### TRY IT
List, in order of appearance, the date and time shown after each of the five comments in the thread about the points of QuantilePlot.

### EXERCISE TEXT
5

What is the best way to produce the actual pairs of points shown by QuantilePlot? Would anyone have an implementation? (I am interested in the simplest possible version: QuantilePlot[l1, l2], where l1, l2 are lists of numbers.

J. M.'s missing motivation
  • 124,525
  • 11
  • 401
  • 574
Igor Rivin
  • 5,094
  • 20
  • 19
  • See https://mathematica.stackexchange.com/questions/19859/plot-extract-data-to-a-file – Vsevolod A. Mar 15 '18 at 19:32
  • And https://stackoverflow.com/questions/18921651/get-points-of-listplot-in-mathematica – Vsevolod A. Mar 15 '18 at 19:34
  • @VsevolodA. Yes, I am aware that foo[[1, 2, 2, 2, 3, 1]] works, but that is not the real question, since I have no idea what parameters mathematica uses (number of points, etc). I can guess, but this is not very satisfying. – Igor Rivin Mar 15 '18 at 19:37
  • 1
    Read your question again: "What is the best way to produce the actual pairs of points shown by QuantilePlot". – Vsevolod A. Mar 15 '18 at 20:04
  • @Vsevolod, that's still not the best way, then; gwr's answer gives a direct method to produce the points from scratch, without the processing overhead of QuantilePlot[]. – J. M.'s missing motivation Mar 16 '18 at 12:17

2 Answers2

4

Reverse-Engineering Mathematica's Q-Q-Plots

You can also use Quantile directly which gives more control about what is happening and precision maybe:

Inspecting points produced by Bob Hanlon's approach and playing around with other sample sizes reveals that Mathematica appears to use the range specified by $\frac{k-0.3}{n+0.4}$ with $k = 1, \ldots, n$ to produce quantiles. Other possibilities are given by Wikipedia (cf. source no. 10 for the option given here).

Thus:

SeedRandom[0];

data1 = RandomVariate[NormalDistribution[2, 3], 100];
data2 = RandomVariate[StudentTDistribution[4, 2, 3], 200];

pts = With[
    {
        n = Min @@ Length /@ { data1, data2 }        
    },
    Curry[Quantile][ Table[(k - 0.3)/(n + 0.4), {k, n}] ] /@ {data2, data1} // Transpose
    (* or Map[ Quantile[#, Table[ ... ]]&] @ {data2,data1} // Transpose *)

### DATA SHOWN
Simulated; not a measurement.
{"formula": "Cu3Ga3Te4Se2", "space_group": "C2", "property": "point defect", "of": {"defect": "Cu vacancy", "site": ["Cu", "4c", 0.0363, 0, 0.2854]}, "method": {"name": "HSE06 supercell at one k-point, with the atoms held where r²SCAN+rVV10 left them after a search in PBEsol, and corrected for its size", "program": "VASP 6.6.1, with our DFT code for the band gap and the permittivities, and pydefect 0.10.1 for the correction", "known_error": "This sort of defect wasn't checked systematically, but donors' levels deeper than 0.1 eV were 0.3 eV from measured ones on average, and anion vacancies' 0.5 eV."}, "notes": ["A shallow level's depth isn't the hybrid's own, since the model takes its mass and permittivity from the study in r²SCAN.", "The remaining notes are on the crystal's structure and ground state.", "r²SCAN+rVV10 puts Cu's and Ag's filled d levels too high, so such a compound's gap is typically 0.6 to 1.1 eV too narrow, and can close.", "With spin–orbit coupling a gap in r²SCAN+rVV10 is usually too narrow, so it needn't be nearer the real one than the gap without."], "caution": "Some of these results are doubtful; see the notes after them.", "structure": {"cell": {"a": 35.382, "b": 5.875, "c": 5.86, "beta": 99.27}, "sites": [["Cu", "4c", 0.0363, 0, 0.2854], ["Cu", "4c", 0.1253, 0.5145, 0.3844], ["Cu", "4c", 0.2057, 0.5201, 0.9399], ["Ga", "4c", 0.0385, 0.498, 0.7887], ["Ga", "4c", 0.1246, 0.9961, 0.865], ["Ga", "4c", 0.2066, 0.9907, 0.4686], ["Te", "4c", 0.0812, 0.2501, 0.5629], ["Te", "4c", 0.0811, 0.7529, 0.0913], ["Te", "4c", 0.1663, 0.2633, 0.1652], ["Te", "4c", 0.2499, 0.2538, 0.7637], ["Se", "2a", 0, 0.2501, 0], ["Se", "2b", 0, 0.7478, 0.5], ["Se", "4c", 0.1649, 0.7494, 0.6637]], "relaxed_in": "r²SCAN+rVV10", "starting_structure": "a calculated one from the Materials Project"}, "values": {"host_band_gap_eV": 1.31, "stable_charges": [0, -1], "transition_levels": [{"charges": "0/-1", "above_valence_band_eV": 0.03, "below_conduction_band_eV": 1.28, "kind": "shallow acceptor"}]}, "ground_state": {"method": "r²SCAN+rVV10", "program": "our DFT code", "energy_above_hull_meV_per_atom": 17, "magnetic_order": "none"}, "notes_on_the_results": {"notes": ["Charges from +1 to −1 were calculated, in a supercell of 96 atoms whose images lie 11.7 Å apart. There, at one mean-value k-point, away from Γ, VASP relaxed eight defect structures with PBEsol, and then, with r²SCAN+rVV10, the best at each charge that the defect held. A relaxation stops, often at its first step in the second functional, once it is predicted to gain under 4 meV more in the first or 8 meV in the second, and that gain is counted. One that runs out of steps may have up to 50 meV left. The size correction (after Kumagai and Oba) uses a static permittivity of 12.6 to 13.5 by axis. Of three sites it is on the one that is lowest at a charge of −1, by 0.04 and 0.06 eV in PBEsol. Its other charges were started only there, and on another site its levels may differ.", "VASP then ran HSE06 on two of the defect's structures and on the perfect cell, with the atoms held. Those are the states that were stable in r²SCAN or might become so, and the hybrid hasn't tested any other charge. The valence-band top is the perfect cell's highest level, moved by r²SCAN's step from its k-point to the true top, and the gap of 1.3 eV is HSE06's by our DFT code. These values leave out spin–orbit coupling, which narrows the ground state's gap by 0.13 eV.", "As the Fermi level rises through the gap, the defect's charge goes from 0 to −1. (0/−1) is shallow: no deeper state of its hole was found, and a hydrogen-like model with a calculated band mass of 0.36 free-electron masses binds it by roughly 0.029 eV. No positive state was found to be stable in the gap.", "Counting from the valence-band top, the study from r²SCAN+rVV10's energies, in the same gap, has (0/−1) shallow, about 0.029 eV from the valence-band top by a hydrogen-like model.", "At a charge of −1, its 2 nearest Se (at first 2.44 Å away) move by under 0.05 Å on average, and its 2 nearest Te (at first 2.55 Å away) move about 0.2 Å inwards.", "In HSE06 some of the charge is in a band at a charge of 0, so that state is left out.", "These further numbers aren't settled. A state at a charge of 0 isn't counted, since some of the charge is in a band. If it is counted, then by HSE06's own states, at 0 and −1, (0/−1) lies 0.01 eV inside the valence band. The energy of so spread a hole depends on the cell. At its one k-point, the perfect crystal's highest filled level lies 0.16 eV below the valence-band top, and the hole gains up to 0.05 eV by exchange with itself.", "The remaining notes are on the crystal's structure and ground state.", "The ground state's band edges weren't searched for again with spin–orbit coupling, so its gap with that may be too wide."]}, "run_times": {"this_property": ["Our DFT code, r²SCAN single point (24 atoms, 20 k-points): 29 s on 4 vCPUs (AMD EPYC 9R45).", "Our DFT code, r²SCAN single point (24 atoms, 80 k-points): 26 s on 16 vCPUs (AMD EPYC).", "Our DFT code, r²SCAN single point with band energies, 3 runs (24 atoms): from 54 s (35 k-points, bands at 4 k-points) to 5.1 min (42 k-points, bands at 62 k-points) on 4 vCPUs (Intel Xeon), summing to 7.1 min.", "Our DFT code, HSE06 single point with band energies (24 atoms, 25 k-points, bands at 1 k-point): 7.7 min on 32 vCPUs (Intel Xeon).", "Our DFT code, r²SCAN DFPT Γ-point phonons, permittivity and Born charges with their ground state (24 atoms, 80 k-points, further k-points of its own for the field's response): 12 min on 16 vCPUs (AMD EPYC).", "pydefect, finite-size charge corrections, 8 runs: 2 to 4 s each on 4 vCPUs (Intel Xeon), summing to 19 s.", "Its runs, timed or not, include those on the perfect crystal, and the semilocal search for the defect's structures."]}}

### EXERCISE RESULT
- Mar 15 '18 at 19:32
- Mar 15 '18 at 19:34
- Mar 15 '18 at 19:37
- Mar 15 '18 at 20:04
- Mar 16 '18 at 12:17